On the other hand, Mankiw’s analogy doesn’t do justice to the policy trade-off here. I think the entire spectrum of Americans would agree that giving Greg Mankiw $1 billion is a waste of money, certainly if it were paid for with higher taxes. But what about allowing 32 million Americans access to health insurance? All Americans (save the Mankiw family perhaps) would in principle agree that that’s a far more worthy cause, though naturally some may not still be willing to pay anything in higher taxes for such a benefit, while others would be willing to pay but only if the system conformed to their ideological preferences, etc.
A better analogy to what Greg’s getting at might be a parent paying for college. Say I took an extra part-time job to pay my sons’ tuition bills, but the hours were inflexible and I ended up making more after taxes than would be necessary to pay the university (say I only needed to work 14 hours to meet our contribution but my boss insisted on 20 hours of labor). Net, the family budget is better off. I bear a significant burden, however, because I work more than I did before, and most of the fruits of my extra labor don’t go directly to me (since I love my sons though presumably I still gain plenty of personal utility from putting them through college; indeed, the fact that I willingly entered into this arrangement reveals that I prefer their education over my leisure time).
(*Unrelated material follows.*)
0.9142], ["Ti", 0.0117, 0.6717, 0.6161], ["O", 0.2882, 0.5435, 0.9369], ["Ti", 0.2385, 0.7483, 0.7688], ["O", 0.69, 0.1361, 0.6441], ["O", 0.9727, 0.0054, 0.6362], ["O", 0.3474, 0.2678, 0.7337], ["O", 0.5589, 0.3585, 0.7478], ["O", 0.5362, 0.7956, 0.6989], ["O", 0.3878, 0.8093, 0.7917], ["Ti", 0.5118, 0.1702, 0.5203], ["O", 0.3533, 0.8976, 0.9729], ["Ti", 0.038, 0.2743, 0.7576], ["Ti", 0.215, 0.4797, 0.8135], ["N", 0.1211, 0.5989, 0.4784], ["O", 0.8357, 0.9435, 0.487], ["O", 0.8709, 0.0234, 0.9405], ["N", 0.1325, 0.7012, 0.721], ["O", 0.48, 0.1592, 0.9646], ["O", 0.1092, 0.815, 0.792], ["Ti", 0.8297, 0.4759, 0.7196], ["O", 0.4512, 0.7381, 0.5611], ["O", 0.0538, 0.1926, 0.9409], ["O", 0.7383, 0.0522, 0.8277], ["O", 0.7129, 0.3261, 0.899], ["O", 0.1673, 0.4307, 0.5536], ["O", 0.4662, 0.5118, 0.8965], ["Ti", 0.589, 0.4314, 0.6943], ["O", 0.8941, 0.1129, 0.6985], ["Ti", 0.3357, 0.4014, 0.9039], ["Ti", 0.3058, 0.7667, 0.586], ["O", 0.2716, 0.7486, 0.9185], ["N", 0.3545, 0.7794, 0.6428], ["Ti", 0.4243, 0.8701, 0.8453], ["Ti", 0.9151, 0.559, 0.7975], ["O", 0.864, 0.3179, 0.9648], ["Ti", 0.8042, 0.9798, 0.7238], ["Ti", 0.4081, 0.6576, 0.9139], ["Ti", 0.9939, 0.7639, 0.7516], ["O", 0.8982, 0.2431, 0.6272], ["O", 0.497, 0.7018, 0.9537], ["O", 0.0958, 0.1075, 0.8598], ["O", 0.125, 0.9655, 0.9293], ["Ti", 0.5725, 0.6598, 0.5301], ["O", 0.143, 0.2731, 0.4978], ["O", 0.5814, 0.8115, 0.5069], ["O", 0.14, 0.3102, 0.8005], ["O", 0.6407, 0.1209, 0.9011], ["O", 0.5523, 0.9324, 0.6183], ["O", 0.8656, 0.5149, 0.8481], ["O", 0.7111, 0.8832, 0.9042], ["Ti", 0.7737, 0.2165, 0.9273], ["O", 0.1563, 0.9403, 0.683], ["O", 0.8846, 0.7298, 0.885], ["N", 0.5616, 0.5257, 0.5632], ["O", 0.3311, 0.1628, 0.813], ["O", 0.7929, 0.4721, 0.7708], ["O", 0.5628, 0.9335, 0.8221], ["N", 0.5828, 0.3917, 0.6383], ["O", 0.7889, 0.51, 0.5875], ["O", 0.2039, 0.1508, 0.9944], ["Ti", 0.8502, 0.9108, 0.6294], ["Ti", 0.4808, 0.4265, 0.5231], ["O", 0.1406, 0.7574, 0.6243], ["Ti", 0.8084, 0.0529, 0.5301], ["O", 0.3516, 0.303, 0.6468], ["O", 0.1, 0.1568, 0.7319], ["O", 0.5054, 0.1685, 0.5881], ["Ti", 0.0022, 0.7922, 0.8441], ["O", 0.3494, 0.3943, 0.8072], ["O", 0.6043, 0.6729, 0.6271], ["O", 0.9014, 0.8017, 0.9652], ["Ti", 0.6065, 0.437, 0.9153], ["Ti", 0.0087, 0.1474, 0.6075], ["O", 0.7184, 0.1208, 0.7449], ["O", 0.4393, 0.48, 0.698], ["O", 0.7387, 0.288, 0.814], ["O", 0.6534, 0.0848, 0.5431], ["O", 0.3794, 0.4147, 0.4735], ["O", 0.77, 0.9703, 0.5875], ["O", 0.8941, 0.7644, 0.6274], ["N", 0.9892, 0.627, 0.5622], ["Ti", 0.6453, 0.5278, 0.6098], ["Ti", 0.0626, 0.0628, 0.6874], ["O", 0.0559, 0.0639, 0.4828], ["O", 0.7, 0.1709, 0.9774], ["O", 0.9584, 0.9267, 0.8745], ["Ti", 0.6752, 0.2678, 0.7638], ["Ti", 0.8025, 0.2103, 0.6692], ["Ti", 0.4243, 0.8677, 0.519], ["Ti", 0.8723, 0.5772, 0.8978], ["Ti", 0.4722, 0.1421, 0.9122], ["Ti", 0.2201, 0.2002, 0.9446], ["O", 0.3448, 0.8087, 0.4802], ["O", 0.4884, 0.0015, 0.7459], ["O", 0.0128, 0.5457, 0.9169], ["O", 0.104, 0.7101, 0.8697], ["Ti", 0.0729, 0.5455, 0.7081], ["O", 0.9275, 0.6086, 0.7318], ["O", 0.0293, 0.5589, 0.6562], ["Ti", 0.1248, 0.5725, 0.5343], ["Ti", 0.8605, 0.8686, 0.918], ["O", 0.4544, 0.0126, 0.4999]]}, "structure_after_r2scan": {"lattice_angstrom": [[11.782, 0.0, 0.0], [0.0, 11.782, 0.0], [0.0, 0.0, 32.614]], "sites_fractional": [["Ga", 0.9577, 0.9929, 0.4484], ["In", 0.2828, 0.2731, 0.4531], ["Ga", 0.0042, 0.521, 0.4529], ["In", 0.2198, 0.7238, 0.4496], ["Ga", 0.5132, 0.0193, 0.4454], ["In", 0.7333, 0.2535, 0.4684], ["Ga", 0.4745, 0.4998, 0.4382], ["In", 0.7443, 0.7867, 0.4692], ["As", 0.1095, 0.3717, 0.4101], ["As", 0.3798, 0.129, 0.404], ["As", 0.0967, 0.8711, 0.4087], ["As", 0.3693, 0.6341, 0.3991], ["As", 0.6199, 0.3744, 0.4085], ["As", 0.8657, 0.1413, 0.4075], ["As", 0.6167, 0.8718, 0.4078], ["As", 0.8718, 0.6436, 0.4132], ["Ga", 0.999, 0.2481, 0.3628], ["In", 0.2403, 0.9941, 0.3633], ["Ga", 0.9926, 0.7464, 0.3621], ["In", 0.239, 0.4902, 0.3606], ["Ga", 0.5038, 0.252, 0.3613], ["In", 0.7494, 0.001, 0.362], ["Ga", 0.5009, 0.7519, 0.3602], ["In", 0.7532, 0.5052, 0.3643], ["As", 0.1151, 0.125, 0.3161], ["As", 0.385, 0.375, 0.3161], ["As", 0.1151, 0.625, 0.3161], ["As", 0.385, 0.875, 0.3161], ["As", 0.6151, 0.125, 0.3161], ["As", 0.885, 0.375, 0.3161], ["As", 0.6151, 0.625, 0.3161], ["As", 0.885, 0.875, 0.3161], ["Ga", 0.0, 0.0, 0.2709], ["In", 0.25, 0.25, 0.2709], ["Ga", 0.0, 0.5, 0.2709], ["In", 0.25, 0.75, 0.2709], ["Ga", 0.5, 0.0, 0.2709], ["In", 0.75, 0.25, 0.2709], ["Ga", 0.5, 0.5, 0.2709], ["In", 0.75, 0.75, 0.2709], ["As", 0.1151, 0.375, 0.2258], ["As", 0.385, 0.125, 0.2258], ["As", 0.1151, 0.875, 0.2258], ["As", 0.385, 0.625, 0.2258], ["As", 0.6151, 0.375, 0.2258], ["As", 0.885, 0.125, 0.2258], ["As", 0.6151, 0.875, 0.2258], ["As", 0.885, 0.625, 0.2258], ["Ga", 0.0, 0.25, 0.1806], ["In", 0.25, 0.0, 0.1806], ["Ga", 0.0, 0.75, 0.1806], ["In", 0.25, 0.5, 0.1806], ["Ga", 0.5, 0.25, 0.1806], ["In", 0.75, 0.0, 0.1806], ["Ga", 0.5, 0.75, 0.1806], ["In", 0.75, 0.5, 0.1806], ["As", 0.1151, 0.125, 0.1355], ["As", 0.385, 0.375, 0.1355], ["As", 0.1151, 0.625, 0.1355], ["As", 0.385, 0.875, 0.1355], ["As", 0.6151, 0.125, 0.1355], ["As", 0.885, 0.375, 0.1355], ["As", 0.6151, 0.625, 0.1355], ["As", 0.885, 0.875, 0.1355], ["Ga", 0.0061, 0.9964, 0.0923], ["In", 0.254, 0.2456, 0.0882], ["Ga", 0.0016, 0.496, 0.0891], ["In", 0.2492, 0.7456, 0.09], ["Ga", 0.507, 0.9966, 0.0922], ["In", 0.7554, 0.2458, 0.0902], ["Ga", 0.4988, 0.5029, 0.09], ["In", 0.7496, 0.7453, 0.0865], ["As", 0.1102, 0.3705, 0.0397],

Now, under Greg’s logic, he’d pour through the Tedeschi family budget and tell me that though my extra work is technically helping the household bottom line, it’s all an illusion: college is a huge expense and only getting more expensive, and the main reason we’re making more money is that I’m working slightly longer than necessary to meet that need. So if I quit my extra job and cut off my sons from further support, I wouldn’t be much worse off, if at all. Yes, I’d lose that extra little bit of income I got to keep, but I’d also get all that free evening time back, which I do value.
My response would be 1) though there is some evidence that its benefits are waning, college is still a worthwhile investment, critical even; 2) I want my sons to go to college; 3) if I quit my job and cut off my sons, they’ll likely have to drop out of college, which, given #1 and #2 above, is an outcome I want to avoid; and 4) paying for college by working more (or saving ahead of time, etc.) is what responsible families do.
Likewise, with health care reform: PPACA at it’s most basic is a law that spends money to broaden health insurance access to 32 million extra Americans and pays for it through a combination of tax hikes and spending cuts, with a little extra left over (~$200 billion over the next 10 years) that the government can use for deficit reduction. Total repeal would increase the deficit because those spending cuts and tax increases would no longer be on the table, and of course we would no longer be covering all those currently-uninsured Americans.
To wrap it all up: Greg’s right about the role of tax hikes in PPACA’s deficit savings, but his argument is essentially an assault on responsible budgeting. The 111th Congress wanted to extend health insurance access to most uninsured Americans, so they found a way to do it, and they paid for it. Now, naturally there are policy disagreements about they way they’re doing it and the worthiness of the endeavor in the first place, but it’s disconcerting that someone as prominent as Greg Mankiw has decided to attack the principle of, you know, not deficit-financing new spending. Then again, as Ezra Klein point out, maybe it’s not such a surprise after all.